TASK TO COMPLETE -> According to the lemmatization page for Trankit, which two steps does Trankit perform on an untokenized input document before it assigns a lemma to each token?

GIVEN PASSAGE ->
-- Opening Marker --
Lemmatization

NOTE: Quick examples might be helpful for using this function.

Trankit supports lemmatization for both untokenized and pretokenized inputs, at both sentence and document level. Here are some examples:

Document-level lemmatization

In this case, the input is assumed to be a document.

Untokenized input

from trankit import Pipeline

p = Pipeline('english')

doc_text = '''Hello! This is Trankit.'''

lemmatized_doc = p.lemmatize(doc_text)

Trankit would first perform tokenization and sentence segmentation for the input document. Next, it assigns a lemma to each token in the sentences. The output would look like this:

{
  'text': 'Hello! This is Trankit.',  # input string
  'sentences': [ # list of sentences
    {
      'id': 1, 'text': 'Hello!', 'dspan': (0, 6), 'tokens': [...]
    },
    {
      'id': 2,  # sentence index
      'text': 'This is Trankit.',  'dspan': (7, 23), # sentence span
      'tokens': [ # list of tokens
        {
          'id': 1, # token index
          'text': 'This',
          'lemma': 'this', # lemma of the token
          'dspan': (7, 11), # document-level span of the token
          'span': (0, 4) # sentence-level span of the token
        },
        {'id': 2...},
        {'id': 3...},
        {'id': 4...}
      ]
    }
  ]
}

For illustration purpose, we only show the first sentence.
-- Closing Marker --
DATA EXTRACT ->
-- Opening Marker --
21.846555], [-0.0, -0.0, 0.0], [5.6247, -0.0, 7.944344], [5.6244, -0.0, 15.888688], [2.8122, 2.8125, 7.944344], [2.8119, 2.8125, 15.888688], [5.62485, -0.0, 3.972172], [5.62455, -0.0, 11.916516], [5.62425, -0.0, 19.86086], [2.81235, 2.8125, 3.972172], [2.81205, 2.8125, 11.916516], [2.81175, 2.8125, 19.86086], [2.812256, 0.000111, 1.985956], [2.811956, 0.000111, 9.9303], [2.811656, 0.000111, 17.874644], [9.4e-05, 2.812611, 1.986216], [5.624794, 2.812611, 9.93056], [5.624494, 2.812611, 17.874904], [2.812444, 5.624889, 5.958388], [2.812144, 5.624889, 13.902732], [5.624606, 2.812389, 5.958128], [5.624306, 2.812389, 13.902472], [5.624006, 2.812389, 21.846816], [1.403904, 1.407689, 23.68865], [1.403904, 1.407689, 31.482241], [1.403904, 1.407689, 39.275832], [4.216404, 1.404811, 23.902037], [4.216404, 1.404811, 31.695628], [4.216404, 1.404811, 39.489219], [4.217229, 1.404811, 0.106694], [1.406946, 4.220189, 23.68865], [1.406946, 4.220189, 31.482241], [1.406946, 4.220189, 39.275832], [4.219446, 4.217311, 23.902037], [4.219446, 4.217311, 31.695628], [4.219446, 4.217311, 39.489219], [4.220271, 4.217311, 0.106694], [0.141745, 1.9e-05, 25.743741], [0.141745, 1.9e-05, 33.537332], [0.141745, 1.9e-05, 41.330923], [2.669105, 2.812519, 25.743741], [2.669105, 2.812519, 33.537332], [2.669105, 2.812519, 41.330923], [1.403904, 1.407689, 27.798832], [1.403904, 1.407689, 35.592423], [1.403904, 1.407689, 43.386014], [4.216404, 1.404811, 27.585445], [4.216404, 1.404811, 35.379036], [4.216404, 1.404811, 43.172627], [1.406946, 4.220189, 27.798832], [1.406946, 4.220189, 35.592423], [1.406946, 4.220189, 43.386014], [4.219446, 4.217311, 27.585445], [4.219446, 4.217311, 35.379036], [4.219446, 4.217311, 43.172627], [5.481605, 5.624981, 21.846946], [5.481605, 5.624981, 29.640537], [5.481605, 5.624981, 37.434128], [5.481605, 5.624981, 45.227719], [2.954245, 2.812481, 29.640537], [2.954245, 2.812481, 37.434128], [2.954245, 2.812481, 45.227719], [5.624175, -0.0, 23.795343], [5.624175, -0.0, 31.588934], [5.624175, -0.0, 39.382525], [2.811675, 2.8125, 23.795343], [2.811675, 2.8125, 31.588934], [2.811675, 2.8125, 39.382525], [2.8125, 2.8125, -0.0], [5.624175, -0.0, 27.692139], [5.624175, -0.0, 35.48573], [5.624175, -0.0, 43.279321], [2.811675, 2.8125, 27.692139], [2.811675, 2.8125, 35.48573], [2.811675, 2.8125, 43.279321], [2.825641, 0.000202, 25.743741], [2.825641, 0.000202, 33.537332], [2.825641, 0.000202, 41.330923], [5.610209, 2.812702, 25.743741], [5.610209, 2.812702, 33.537332], [5.610209, 2.812702, 41.330923], [2.797709, 5.624798, 21.846946], [2.797709, 5.624798, 29.640537], [2.797709, 5.624798, 37.434128], [2.797709, 5.624798, 45.227719], [0.013141, 2.812298, 29.640537], [0.013141, 2.812298, 37.434128], [0.013141, 2.812298, 45.227719]]}, "structure_after_relaxing_A": {"symbols": ["O", "O", "O", "O", "O", "O", "O", "O", "O", "O", "O", "O", "O", "O", "O", "O", "O", "O", "O", "O", "O", "O", "O", "O", "O", "O", "O", "O", "O", "O", "O", "O", "O", "Ta", "Ta", "Ta", "Sb", "Sb", "Sb", "Sb", "Sb", "Ta", "Ta", "Ta", "K", "K", "K", "K", "K", "K", "K", "K", "K", "K", "K", "O", "O", "O", "O", "O", "O", "O", "O", "O", "O", "O", "O", "O", "O", "O", "O", "O", "O", "O", "O", "O", "O", "O", "O", "O", "O", "O", "O", "O", "O", "O", "O", "O", "O", "O", "O", "O", "O", "O", "Ti", "Ti", "Ti", "Ti", "Ti", "Ti", "Ti", "Ti", "Ti", "Ti", "Ti", "Ti", "Ti", "Pb", "Pb", "Pb", "Pb", "Pb", "Pb", "Pb", "Pb", "Pb", "Pb", "Pb", "Pb", "Pb"], "cell": [[5.625, 0.0, 0.0], [0.0, 5.625, 0.0], [-0.000825, 0.0, 47.176117]], "positions": [[1.408973, 1.360545, 47.153404], [1.405526, 1.405809, 7.944181], [1.404063, 1.402898, 15.880319], [4.218933, 1.405942, 7.944532], [4.220026, 1.402994, 15.883887], [1.389491, 4.161639, 47.146731], [1.405467, 4.219058, 7.944156], [1.404333, 4.217636, 15.879626], [4.218874, 4.219191, 7.944507], [4.219492, 4.217793, 15.883573], [0.00424, 5.611473, 2.015171], [5.624752, 5.624886, 9.930039], [0.004861, 5.61733, 17.869093], [2.806003, 2.81366, 1.997469], [2.811998, 2.812386, 9.930821], [2.805865, 2.808901, 17.85575], [1.405047, 1.406196, 3.978846], [1.406283, 1.406558, 11.916704], [1.415508, 1.390153, 19.859107], [4.220263, 1.40697, 3.97421], [4.217876, 1.406691, 11.916353], [4.208338, 1.390703, 19.841082], [1.406299, 4.220159, 3.983226], [1.406224, 4.218309, 11.916678], [1.408393, 4.212378, 19.85588], [4.218404, 4.220711, 3.980329], [4.217817, 4.218442, 11.916328], [4.216143, 4.211774, 19.839358], [5.623496, 0.000898, 5.966586], [5.624348, 0.000114, 13.902993], [2.813346, 2.811345, 5.967966], [2.812102, 2.812614, 13.902211], [2.829247, 2.735221, 21.811194], [0.008395, 0.078505, 0.060968], [5.6247, 0.0, 7.944344], [0.000324, 5.622119, 15.880101], [2.8122, 2.8125, 7.944344], [2.8119, 2.810271, 15.881168], [0.000111, 0.000703, 3.995344], [5.62455, 0.0, 11.916516], [0.000683, -0.000228, 19.846497], [2.812294, 2.815763, 3.97225], [2.81205, 2.8125, 11.916516], [2.815123, 2.831866, 19.848072], [2.813434, 0.025112, 1.992887], [2.811956, 0.000111, 9.9303], [2.812594, 0.003309, 17.857572], [0.005384, 2.826271, 1.990874], [5.624794, 2.812611, 9.93056], [0.000323, 2.805903, 17.860141], [2.812305, 0.001138, 5.965153], [2.812144, 5.624889, 13.902732], [-0.000233, 2.812349, 5.965073], [5.624306, 2.812389, 13.902472], [4.7e-05, 2.845176, 21.879804], [1.426202, 1.318508, 23.768455], [1.403904, 1.407689, 31.482241], [1.404377, 1.326538, 39.291082], [4.19065, 1.305529, 23.811516], [4.216404, 1.404811, 31.695628], [4.206116, 1.343391, 39.4527], [4.199535, 1.359634, 47.16589], [1.424484, 4.178337, 23.783874], [1.406946, 4.220189, 31.482241], [1.383013, 4.134675, 39.304501], [4.209993, 4.163912, 23.8366], [4.219446, 4.217311, 31.695628], [4.212141, 4.164124, 39.444713], [4.212103, 4.168344, 0.008918], [0.05293, 5.527599, 25.734754], [0.141745, 1.9e-05, 33.537332], [0.057523, 5.51945, 41.330863], [2.754471, 2.700783, 25.74201], [2.669105, 2.812519, 33.537332], [2.711943, 2.695158, 41.330782], [1.410617, 1.330461, 27.761444], [1.403904, 1.407689, 35.592423], [1.398446, 1.323005, 43.317632], [4.201996, 1.331649, 27.645512], [4.216404, 1.404811, 35.379036], [4.191338, 1.315802, 43.248454], [1.396824, 4.140959, 27.752351], [1.406946, 4.220189, 35.592423], [1.368829, 4.12968, 43.310661], [4.239646, 4.139108, 27.631956], [4.219446, 4.217311, 35.379036], [4.223006, 4.142223, 43.24505], [5.597619, 5.614888, 21.809825], [5.510637, 5.54386, 29.640361], [5.481605, 5.624981, 37.434128], [5.579952, 5.518764, 45.235786], [2.921176, 2.735308, 29.640487], [2.954245, 2.812481, 37.434128], [2.810915, 2.709519, 45.22621], [0.008474, 0.127341, 23.784835], [5.624175, 0.0, 31.588934], [-0.006834, 0.12269, 39.365159], [2.808677, 2.981503, 23.799787], [2.811675, 2.8125, 31.588934], [2.838028, 2.938794, 39.383067], [2.836026, 2.93411, 0.090324], [5.614914, 0.152159, 27.694719], [5.624175, 0.0, 35.48573], [0.01301, 0.136537, 43.253571], [2.826417, 2.963395, 27.693747], [2.811675, 2.8125, 35.48573], [2.831636, 2.965911, 43.309061], [2.80817, 0.264564, 25.744809], [2.825641, 0.000202, 33.537332], [2.840911, 0.264305, 41.329448], [5.62999, 3.084017, 25.725984], [5.610209, 2.812702, 33.537332], [0.071827, 3.06055, 41.326251], [2.823828, 0.179866, 22.010486], [2.801943, 0.193916, 29.648666], [2.797709, 5.624798, 37.434128], [2.846667, 0.267119, 45.224256], [0.017318, 3.004957, 29.6413], [0.013141, 2.812298, 37.434128], [0.071855, 3.01868, 45.21407]]}}, "run_times": ["r²SCAN relaxation of a strained layer in the DFT code, 4 runs (20 atoms): 22 to 37 s each on 16 vCPUs (AMD EPYC, Intel Xeon).", "r²SCAN bands and permittivity of a strained layer in the DFT code, 2 runs (20 atoms): 160 to 165 s each on 16 vCPUs (Intel Xeon).", "r²SCAN, HSE06, dielectric-dependent hybrid and spin–orbit levels of a strained layer in the DFT code, 2 runs (20 atoms): 111 to 121 s each on 16 vCPUs (AMD EPYC).", "r²SCAN relaxation of the superlattice (120 atoms): 718 s on 16 vCPUs (Intel Xeon).", "r²SCAN relaxation of the superlattice (120 atoms): 353 s on 16 vCPUs (Intel Xeon)."]}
-- Closing Marker --
OUTPUT -> Tokenization and sentence segmentation.